Not on my schedule, but fine anyway

October 27, 2009 - Leave a Response

I’ve spoken here before about how I don’t understand the murky operations of my creative self, and I’m happy not understanding. Great ideas pop into my head when I least expect them (though they seem to come most often when I’m mowing the lawn). I fear that if I knew what the process was, if I analyzed it and dissected it, I would slay it. So I take what it gives and smile inwardly with gratitude.

Nonetheless, my creative schedule sure seems to be capricious. I have perhaps half a dozen story/novel ideas I’m actively working on at present. (And by “actively” I mean they are at the front of my mind, not that I am drafting them or such.) I probably have that many more snippets of ideas floating around, and I have pages and pages of space in my paper journal waiting for things to be added. And I never know which of them is going to be graced by my mysterious creative self with a revelation.

Among my Google Documents are the notes I’m keeping for a short story that involves, among other things, circles. I was busy minding my own business the other day when I had this sudden understanding of another circle that is involved in the theme of that story. I opened the Google Documents file and added my quick notes, and then I started thinking of the further implications of this revelation, so the notes kept coming. I think I spent twenty minutes typing and cogitating and developing. It was satisfying and productive.

And then it stopped. I’m sure I’ll have other revelations like that one for this story idea, but in the meantime I expect to receive other great ideas on who-knows-what story idea. I sure don’t know, and as I said, I don’t want to know. But it sure is curious to me how various the schedule of my creative mind seems to be.

Cliffhanging

October 26, 2009 - Leave a Response

I’m reading a novel now in which a person is about to be caught doing something wrong. The chapter ended with the discovery imminent. I’m eager to get back to the book to find out what happens.

The cliffhanger ending of a chapter is a long-standing, much respected tradition in writing. In some genres it is the convention. As a technique, it works.

Still . . . (you knew that was coming)

Doesn’t it seem a bit manipulative? Maybe that’s an overstatement. I guess what I mean to say is that I don’t think I’m the kind of reader that must be induced to keep reading. By and large, I open a novel in the same spirit I enter a contract; I feel obliged to finish a novel not only to respect the writer and the writing but myself as well. (There are perhaps fewer than a dozen novels I have not finished in my entire adult reading life, and the last one I left only because it was far too dense and complicated for me to understand: the writer is considered the Portuguese Faulkner.) I’ve heard of many readers who will give a book a two-chapter chance; if the novel doesn’t “grab” the reader by then, it gets thrown across the room (sometimes literally). While I can see how this would make sense for, say, an agent who has to get through a dozen or more manuscripts a day, it doesn’t seem to me to be the contemplative, thoughtful, enriching experience I want my reading to be.
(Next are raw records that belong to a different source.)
crystal, space group, system, functional, remark, result, experiment
AlGaMnO₄, Imma, -, r2SCAN, -, magnetization M 0.00 Bohr magnetons per atom, -
Co₂LiO₂S₂, Cm, "biaxial ε_∥ = +0.8%, (001) plane", PBEsol, doubtful, density of states within about 0.4 eV of the Fermi energy 0.574 states/eV per atom, -
CuGaO₂ (copper(I) gallium oxide), Cmc2₁, "biaxially strained by +4.5% in the (010) plane, cell otherwise fixed", rev-vdW-DF2, -, "density of states within about 0.2 eV of the Fermi energy 0.381 states/eV per atom; E_strain 18.29 meV per atom; average in-plane normal stress (+ tensile, − compressive) 4.547 GPa", -
monoclinic Cr3Se4, C2/m, -, MACE-MPA-0 (machine-learned potential), -, volume 20.2 Å3/atom, -
AlB₃N₄, Imm2, external pressure of 1.5 GPa, PBE+D3(BJ), -, calculated min. direct gap 2.956 eV, -
α-lithium aluminium oxide, R3̄m, uniaxially strained by -1.5% along [0001], HSE06@PBE, -, calculated min. direct gap 8.192 eV, -
CuAu-ordered Ga2PAs, P-4m2, -, PBEsol, -, cell parameter a 3.923 Å; lattice constant c 5.550 Å; density ρ 4.770 g cm⁻³; average distance from each atom to its closest neighbor 2.388 Å, -
NiO (nickelous oxide), P4₂/mnm, lattice parameters set to ZnO values, PBEsol, -, calculated bandgap energy 0.00 eV, "unstrained NiO (Fm-3m): band gap 3.55 eV (dip-coated, fired at 400 C)"
CN₃Ti₄, C2/m, uniaxially strained by +1.6% along [100], PBEsol, -, volume 9.5 Å3/atom, -
C₃GeSn₄, R3m, -, rev-vdW-DF2, -, density ρ 6.370 g cm⁻³; average distance from each atom to its closest neighbor 2.258 Å; cell parameter a 3.711 Å; lattice constant c 38.26 Å; d_avg (Sn site to first-shell neighbours) 2.240 Å, -
Bi₂HfMgO₆, R3, -, MACE-MPA-0 (machine-learned potential), -, formation energy per atom -2.35 eV atom⁻¹, -
HfTiO4, P21/c, +1% uniaxial strain along [100], PBEsol, -, longest O–neighbour distance in the first coordination sphere 2.096 Å; average transverse strain -0.336 %, -
ordered Ge₀.₅Sn₀.₅S₀.₅Se₀.₅, R3m, -, GW (G0W0 from PBE), doubtful: the gap is so narrow that the bands may be crossed or inverted, calculated min. direct gap 0.135 eV, -
Ag3Cd, Pnnm, -, PW91, -, density of states within about 0.2 eV of the Fermi energy 0.270 states/eV per atom, -
AlGa₅N₆, P3m1, -, WC, -, formation energy per atom -0.92 eV atom⁻¹, -
θ-CuGa2, P4/mmm, +3% biaxial strain in the (001) plane, PBEsol, -, volume 15.7 Å3/atom, unstrained CuGa2 (P4/mmm): volume 15.59 Å³/atom (diffraction)
Fe₃Mn, R3̄m, -, PBEsol, -, formation energy per atom 0.06 eV atom⁻¹, -
ordered PdGe₀.₅Si₀.₅, P2₁, "biaxially strained by +1.6% in the (001) plane, cell otherwise fixed", PBEsol, -, "density of states within about 0.2 eV of the Fermi energy 0.307 states/eV per atom; E_strain 8.174 meV per atom; average in-plane normal stress (+ tensile, − compressive) 5.324 GPa", -
Se₆Sn₅Zn, R3, -, PBE, -, formation energy per atom -0.35 eV atom⁻¹, -
2H-tungsten(IV) selenide, -, "biaxial ε_∥ = +2.4%, (0001) plane", LDA, -, "E_strain 15.61 meV per atom; average in-plane normal stress (+ tensile, − compressive) 5.438 GPa", -
Au₂Si₂Y, I4/mmm, -, PBEsol, -, formation energy per atom -0.65 eV atom⁻¹, -
AlAsBN, P6̄m2, -, r2SCAN0, "doubtful: the k-mesh, or the interpolation on it, may be too coarse", calculated bandgap energy 1.83 eV, -
Li₂Mn₃NiO₈, R3̄m, "biaxial ε_∥ = +0.5%, (0001) plane", PBE, not the ground state, volume 10.0 Å3/atom, -
C (carbon), R3̄, -, GFN1-xTB (tight binding), -, volume 5.4 Å3/atom, "C (Fd-3m): volume 5.67 Å³/atom (303 K, diffraction)"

My point is that I am going to read a serious work (of whatever genre or approach) regardless of its (lack of) structural inducements. In fact, if a novel doesn’t “grab” me by the second chapter, I tend to be even more intrigued by it because I want to know just what the writer is doing that I seem to be missing. (Perhaps in this way I am induced to keep reading.)

I look at novels as being wholes, not parts. I’m not going to pass judgment on a novel until I’ve read all the way to the very last sentence. (In some cases, the last sentence illuminates all that has come before it — Portnoy’s Complaint comes to mind — and really, what else would a last sentence be in the story for if it didn’t have important work to do?) The idea that I could make an up or down decision about a novel by the second chapter seems shortsighted and naive — even impatient — to me.

I don’t want to disparage any readers; the world needs more of them. I suspect, however, that many readers have been trained to expect and thus require these kind of manipulative mechanics in stories, which may leave them unable to attempt another, more measured kind of reading enjoyment.